Other municipalities may pass ordinances banning such conversions, Driscoll said. The burden falls on the industrial industry to work with communities to educate them on the goals of different industrial developments and how they can be complementary to the area. 

If industrial players don’t, it is likely more communities will adopt Deerfield’s stance, Driscoll said.

“It's a much more transparent media landscape, and so people pick up on the story from Deerfield, Illinois, in California or in New Jersey,” he said. “It's happening everywhere, and I'm sure we will continue to have communities who are fearful of this use and are trying to create roadblocks for industrial development.”

But even in communities that welcome office-to-industrial conversions, those projects remain a fairly “niche story” for both asset classes at large, said Lisa DeNight, managing director of national industrial research at Newmark. 

“It's a more impactful story for the office market,” DeNight said. “It really does improve the health of the office market if obsolete, vacant inventory is removed … even if it is a small amount. The industrial market is such a behemoth that it's a smaller part of the industrial story.”

DeNight said as the office-to-industrial trend has evolved, the story has widened in scope to include conversations about the “highest and best” use of the land underneath buildings. The power supply and built-out infrastructure on some office campuses lend themselves well to industrial and data center conversions, DeNight said. 

Compass Datacenters scooped up the former Sears corporate headquarters in Hoffman Estates for $194M last year and plans to convert the site into a 200-megawatt data center campus, CoStar reported. The company planned to start demolition of the 2.4M SF office campus in January, according to the outlet.
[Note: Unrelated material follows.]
Calculated properties

Crystal	Space group	Functional	Elastic constant C33 [GPa]	Elastic constant C44 [GPa]	Poisson's ratio ν_H in the Hill approximation	Longitudinal sound velocity v_l (polycrystalline) [km/s]	Polycrystalline shear wave velocity [km/s]	Debye temperature from elastic constants [K]
rhombohedral FeNb₂V₃	R-3m	DFT (PBEsol)	322.4	81.09	0.340	6.451	3.178	439.2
With r2SCAN, we obtain for the (11-20) surface of Hg2Zn3S5 (space group R3m) (7.8 Å film) an ionization potential (IP) of 6.1 eV.
Calculations on Al at the Ni position in CoNiGeSi$_3$ (space group R3m) (1 in 4) with r2SCAN (remark: doubtful: it includes the strain energy of another functional's geometry) yield a ΔE$_{sub}$ of 3.0 eV.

But data centers come with their own set of conversion challenges. They have greater energy needs than standard industrial properties, which may not make them feasible for all potential sites, Serino said.
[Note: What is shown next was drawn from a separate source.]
Simulation summary

With DFT-PBEsol, we obtain for a neutral vacant phosphorus site (site 2 of 2) in orthorhombic Al4NP2As in Pmm2, No. 25 (32 atoms/cell) a net spin moment of the cell of 0.987 μB and a largest spin moment on one atom of 0.028 μB. With DFT (r2SCAN), we obtain for a tin substitutional on bismuth in monoclinic Ba5Bi2O2 in C2/m, No. 12 (1 out of 8) a net spin moment of the cell of 1 μB and a largest spin moment on one atom of 0.360 μB.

“The infrastructure has to be there, the power and the fiber has to be there,” she said. “If it's not, then you're not going to go in that direction.”

Some municipalities recognize the benefits of certain industrial assets to help towns bring high earners to their area and further onshoring and reshoring goals, Serino said.

“Not all industrial is built equally,” she said. “There's a difference [between] a high-use daily distribution facility and a manufacturing facility, and those bring in really high-paying jobs.”

And not all experts are convinced Deerfield is the beginning of a larger trend of towns thumbing their noses at industrial development.

“I don't know if … municipalities are going to all start banning industrial,” said Jared Morzinski, senior research analyst at Newmark. “I think they all want properties around their residences that help out the communities as best as possible in terms of tax revenue and also don't have a negative effect on the people that live in those areas.”